At best a handful of chemists remember what Einstein's Ph.D. was in.

Einstein's Ph.D. dissertation was a principled calculation meant to estimate Avogadro's number. He got it wrong. By a factor of 3.

He still got a Ph.D.

A Ph.D. is a small but significant contribution to human knowledge.

Impact is something students should aim for over a lifetime of research.

Making a big impact with a Ph.D. is about as likely as hitting a bullseye the very first time you've fired a gun.

Once you know how to shoot, you can keep shooting until you hit it.

Plus, with a Ph.D., you get a lifetime supply of ammo.

Some advisors can give you a list of potential research topics. If they can, pick the topic that's easiest to do but which still retains your interest.

It does not matter at all what you get your Ph.D. in.

All that matters is that you get one.

It's the training that counts--not the topic.

Miss the real milestones

Most schools require coursework, qualifiers, thesis proposal, thesis defense and dissertation. These are the requirements on paper.

In practice, the real milestones are three good publications connected by a (perhaps loosely) unified theme.

Coursework and qualifiers are meant to undo admissions mistakes. A student that has published by the time she takes her qualifiers is not a mistake.

Once a student has two good publications, if she convinces her committee that she can extrapolate a third, she has a thesis proposal.
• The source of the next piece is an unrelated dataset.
Task: estimate the r2SCAN+rVV10 result for BaAl2PtSi (I4mm).
Answer: density of states within about 0.2 eV of the Fermi energy 0.412 states/eV per atom

Task: estimate the LDA result for Ti5VAu2 (P-4m2).
Answer: density of states within about 0.2 eV of the Fermi energy 0.809 states/eV per atom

optB88-vdW gives Ta2W3Nb in No. 35 an enthalpy of formation of -0.02 eV/atom. HSE06 gives ruthenium monosilicide in No. 216 (remark: doubtful: the step to a band edge, which was taken from another method's bands, may not hold here) a theoretical minimum direct band gap of 0.558 eV. Experimentally, RuSi (P213) has a band gap of 0.26 eV (electrical transport). PBE gives ordered Ba0.5Sr0.5TiO3 in No. 25 an enthalpy of formation of -3.12 eV/atom. SevenNet-0 (machine-learned potential) gives AgNiAl3 in P3m1 (remark: without LO-TO splitting) a highest phonon wavenumber at q = 0 (without LO–TO splitting) of 343 cm-1. PBEsol predicts that Au2PdIn in No. 123 ((001) biaxial strain, ε∥ = -3%, ε⊥ = 0) has an average nearest-neighbour interatomic distance of 2.793 Å, a shortest In–neighbor distance in the first coordination shell of 2.793 Å and a longest In bond length in the first coordination shell of 2.849 Å. r²SCAN gives a nanosheet of Sb2Se2Te a theoretical minimum direct band gap of 1.112 eV. PBEsol predicts that TiNiTl in No. 189 has a density of 10.82 g/cm³, an average nearest-neighbour interatomic distance of 2.644 Å, an a-axis lattice constant of 7.238 Å, a c of 3.156 Å and an avg. NN distance at the Tl site (4 neighbors) of 2.600 Å. MACE-MPA-0 (machine-learned potential) gives Sc3AlN4 in C2/m a volume per atom of 10.8 Å³ per atom. PBE gives B2 AuMg in Pm-3m (+1.2% uniaxial strain along [001]) a density of 10.18 g/cm³, an average nearest-neighbour interatomic distance of 2.863 Å, a shortest Au–neighbor distance in the first coordination shell of 2.863 Å, a longest Au bond length in the first coordination shell of 2.863 Å and a strain averaged over the two transverse directions of -0.498 %. PBE+D3(BJ) predicts that Hf2Sn2Se3S5 in Cm (+3% shear strain between [010] and [100]) has an average nearest-neighbour interatomic distance of 2.574 Å, a shortest Se–neighbor distance in the first coordination shell of 2.645 Å and a longest Se bond length in the first coordination shell of 2.741 Å. AM05 predicts that CuIn2SnO6 in No. 187 has a near-Fermi-level density of states (DOS, window half-width ≈ 0.2 eV) of 0.241 states/eV per atom, a DOS spin polarization near EF of 55.85 % and a highest spin moment of any atom of 0.570 μ_B. PBE predicts that lead scandium niobate in No. 123 has a theoretical bandgap of 1.49 eV. Experimentally, Pb2ScNbO6 (alloy, Pm-3m) has a band gap of 3.2 eV (optical absorption edge). r²SCAN gives Ti2W3 in No. 12 a near-Fermi-level density of states (DOS, window half-width ≈ 0.2 eV) of 1.017 states/eV per atom. SevenNet-l3i5 (machine-learned potential) gives NbSe2F in Amm2 an enthalpy of formation of -1.11 eV/atom. LDA predicts that MgCoO2 in No. 47 ((100) biaxial strain, ε = -2%) (remark: doubtful) has a near-Fermi-level density of states (DOS, window half-width ≈ 0.4 eV) of 0.813 states/eV per atom. r²SCAN gives ZrNbN2 in P-1 a volume per atom of 11.3 Å³ per atom. PBEsol predicts that ReNiBi in No. 216 (remark: doubtful: differences from other cells or methods may come from unequal k-meshes, smearings or other settings; without LO-TO splitting) has a highest phonon wavenumber at q = 0 (without LO–TO splitting) of 197 cm-1. PBE gives CsLiNb2Se6 in R32 a theoretical bandgap of 0.00 eV. rev-vdW-DF2 predicts that BiFeO3 in P4mm (+1.5% biaxial strain in the (001) plane) has a highest spin moment of any atom of 3.671 μ_B, an energy difference ΔE with respect to the unstrained lattice of 3.399 meV atom⁻¹ and an average in-plane normal stress (+ tensile, − compressive) of 2.824 GPa. As measured, unstrained BiFeO3 (R3c) has an ordered moment of 3.75 μB (for Fe). PBEsol predicts that a nanosheet of HfSn3Se6S2 (in-plane εxx = εyy = +1.5%) has an average nearest-neighbour interatomic distance of 2.654 Å, a vertical distance between the top and bottom atoms of 3.180 Å, a shortest Sn–neighbor distance in the first coordination shell of 2.629 Å and a longest Sn bond length in the first coordination shell of 2.719 Å. r²SCAN+D4 predicts that KCdSb in No. 129 has a GH of 14.00 GPa, an isotropic Young's modulus in the Voigt–Reuss–Hill (VRH) scheme of 35.72 GPa, an elastic stiffness coefficient c11 of 56.25 GPa, an elastic stiffness coefficient c12 of 12.38 GPa, an elastic stiffness coefficient c13 of 15.72 GPa and an elastic stiffness coefficient c33 of 40.49 GPa. GFN1-xTB (tight binding) gives ordered Ga0.75Al0.25As in No. 115 ((001) biaxial strain, ε∥ = +2%, ε⊥ = 0) an energy difference ΔE with respect to the unstrained lattice of 6.651 meV atom⁻¹ and an average in-plane normal stress (+ tensile, − compressive) of 2.242 GPa. PBE predicts that Fe3SSe2 in P-6m2 (-2.4% uniaxial strain along [1-100], other dimensions held) has an average nearest-neighbour interatomic distance of 2.379 Å, a shortest S–neighbor distance in the first coordination shell of 2.343 Å and a longest S bond length in the first coordination shell of 2.483 Å. PBEsol gives paratellurite (tellurium dioxide) ((100) biaxial strain, ε∥ = +3%, ε⊥ = 0) an energy difference ΔE with respect to the unstrained lattice of 6.841 meV atom⁻¹ and an average in-plane normal stress (+ tensile, − compressive) of 2.556 GPa.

Once a student has three publications, she has defended, with reasonable confidence, that she can repeatedly conduct research of sufficient quality to meet the standards of peer review. If she draws a unifying theme, she has a thesis, and if she staples her publications together, she has a dissertation.

I fantasize about buying an industrial-grade stapler capable of punching through three journal papers and calling it The Dissertator.

Of course, three publications is nowhere near enough to get a professorship--even at a crappy school. But, it's about enough to get a Ph.D.